INSTRUCTIONS TO FOLLOW: After locating the line that contains "Zr2VSe6 (R-3, #148), nanosheet, 2-layer" in the following entries, reproduce it and each later line exactly, including the last.

Collected data entries:
PdAuBi4 (P21/c, #14) by PBEsol -> V/N 26 Å³/atom
Ti5ZnGa2 (100) (I4/mmm, #139), 7.9 Å slab by LDA (remark: doubtful: it includes the strain energy of another functional's geometry) -> γ_surf 2.1 J m-2
Y3C (Immm, #71) by r²SCAN-L -> density of states within about 0.4 eV of the Fermi energy 1.093 states/eV per atom
HfNiCuIn (P-3m1), neutral Ni-on-Cu antisite, 32-atom cell by PBEsol -> density of states within about 0.4 eV of the Fermi energy 0.538 states/eV per atom
Rb2AgPS4 (P-1, #2), neutral missing sulfur atom (site 2 of 4), 32-atom supercell, referenced to the pure elements by HSE06 (remark: doubtful: it includes the strain energy of another functional's geometry) -> defect formation energy 1.5 eV
6R-TaS2 (R3m, #160), tin at the tantalum position (site 2 of 2), site fraction 1/8 by r²SCAN+rVV10 -> length of lattice vector a 3.384 Å, unit-cell edge length c 36.19 Å, avg. dopant–NN distance (6 neighbors) 2.588 Å, relative change in mean atomic volume 3.054 %
GeSi2 (100) (P21/m, #11), H-capped slab of thickness 11.0 Å by HSE06 -> calculated smallest direct gap 1.777 eV, γ (relative to bulk and molecular H2) 0.598 J m-2
Ni3Pd3C2 (C2, #5) by BEEF-vdW -> calculated electronic band gap 0.0 eV
TiNb7 (100) (I4/mmm, #139), 9.2 Å slab by PET-OMAD-S (machine-learned potential) -> γ_surf 2.0 J m-2
MgPb3Sn2Te6 (P-1, #2), neutral missing tellurium atom (next to 2 Mg, 3 Pb and 1 Sn), 36-atom supercell by r2SCAN -> mean outward displacement of first-shell atoms from the defect site -0.094 Å, maximum host-atom displacement 0.596 Å
La2RhIn8 (P4/mmm, #123), silver at the indium position (site 2 of 3), 12.5% Ag substitution by PBEsol -> length of lattice vector a 4.643 Å, unit-cell edge length c 12.23 Å, avg. dopant–NN distance (12 neighbors) 3.258 Å, relative change in mean atomic volume -1.777 %
Hf3Zr4TiN8 (P3m1, #156) by LDA (VWN) -> density of states within about 0.4 eV of the Fermi energy 0.283 states/eV per atom
AcLaS4 (010) (Cm, #8), 10.3 Å slab by HSE06 -> ionisation energy 5.3 eV
TaTi2O6 (P42/mnm, #136) by r2SCAN -> V/N 11 Å³/atom
BaCaPtAl (R3m, #160), gold at the platinum position, 14.3% Au substitution by LDA -> density of states within about 0.4 eV of the Fermi energy 0.918 states/eV per atom
AgCo2NiF8 (100) (Cmmm, #65), 9.9 Å slab by r2SCAN (remark: not the ground state) -> largest atomic spin magnetic moment 2.910 μB
Zr2VSe6 (R-3, #148), nanosheet, 2-layer slab by rVV10 -> density of states within about 0.2 eV of the Fermi energy 0.536 states/eV per atom, spin polarisation of the electronic states near the Fermi level 85.40 %, largest atomic spin magnetic moment 1.252 μB
SrTiVO5 (C2/c, #15), neutral missing oxygen atom (site 3 of 3), 32-atom supercell, referenced to the pure elements by r2SCAN -> defect formation energy 5.0 eV
HfGeO4 (P21212) by MACE-MPA-0 (machine-learned potential) -> V/N 11 Å³/atom [expt.: HfGeO4 (I41/a): volume 10.34 Å³/atom (diffraction)]
BaCa2Au2 (100) (I4/mmm, #139), 9.6 Å slab by MS-PBEl (remark: doubtful: it includes the strain energy of another functional's geometry) -> γ_surf 0.4 J m-2
ramsdellite TiO2 (Pnma), Rh substituting for Ti, 1 in 8 by PBEsol+DMFT -> largest persistent d-electron local moment in the paramagnet 0.787 μB, maximum instantaneous local moment of a d shell 1.405 μB
La2Au4GaGe3 (P-4m2, #115), thallium at the gallium position, site fraction 1/4 by HSE06 -> density of states within about 0.4 eV of the Fermi energy 0.298 states/eV per atom
wurtzite-derived BeSiN2, silver at the beryllium position, site fraction 1/8 by MS1 -> total spin magnetic moment of the cell 1 μB, largest atomic spin magnetic moment 0.323 μB
Sc5Ir4Pd (110) (P4/mmm, #123), 4.5 Å slab by r2SCAN -> mean nearest-neighbour (NN) spacing 2.677 Å, film thickness t from the outermost nuclear positions 2.369 Å, smallest interatomic separation 2.635 Å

ANSWER BELOW:
Zr2VSe6 (R-3, #148), nanosheet, 2-layer slab by rVV10 -> density of states within about 0.2 eV of the Fermi energy 0.536 states/eV per atom, spin polarisation of the electronic states near the Fermi level 85.40 %, largest atomic spin magnetic moment 1.252 μB
SrTiVO5 (C2/c, #15), neutral missing oxygen atom (site 3 of 3), 32-atom supercell, referenced to the pure elements by r2SCAN -> defect formation energy 5.0 eV
HfGeO4 (P21212) by MACE-MPA-0 (machine-learned potential) -> V/N 11 Å³/atom [expt.: HfGeO4 (I41/a): volume 10.34 Å³/atom (diffraction)]
BaCa2Au2 (100) (I4/mmm, #139), 9.6 Å slab by MS-PBEl (remark: doubtful: it includes the strain energy of another functional's geometry) -> γ_surf 0.4 J m-2
ramsdellite TiO2 (Pnma), Rh substituting for Ti, 1 in 8 by PBEsol+DMFT -> largest persistent d-electron local moment in the paramagnet 0.787 μB, maximum instantaneous local moment of a d shell 1.405 μB
La2Au4GaGe3 (P-4m2, #115), thallium at the gallium position, site fraction 1/4 by HSE06 -> density of states within about 0.4 eV of the Fermi energy 0.298 states/eV per atom
wurtzite-derived BeSiN2, silver at the beryllium position, site fraction 1/8 by MS1 -> total spin magnetic moment of the cell 1 μB, largest atomic spin magnetic moment 0.323 μB
Sc5Ir4Pd (110) (P4/mmm, #123), 4.5 Å slab by r2SCAN -> mean nearest-neighbour (NN) spacing 2.677 Å, film thickness t from the outermost nuclear positions 2.369 Å, smallest interatomic separation 2.635 Å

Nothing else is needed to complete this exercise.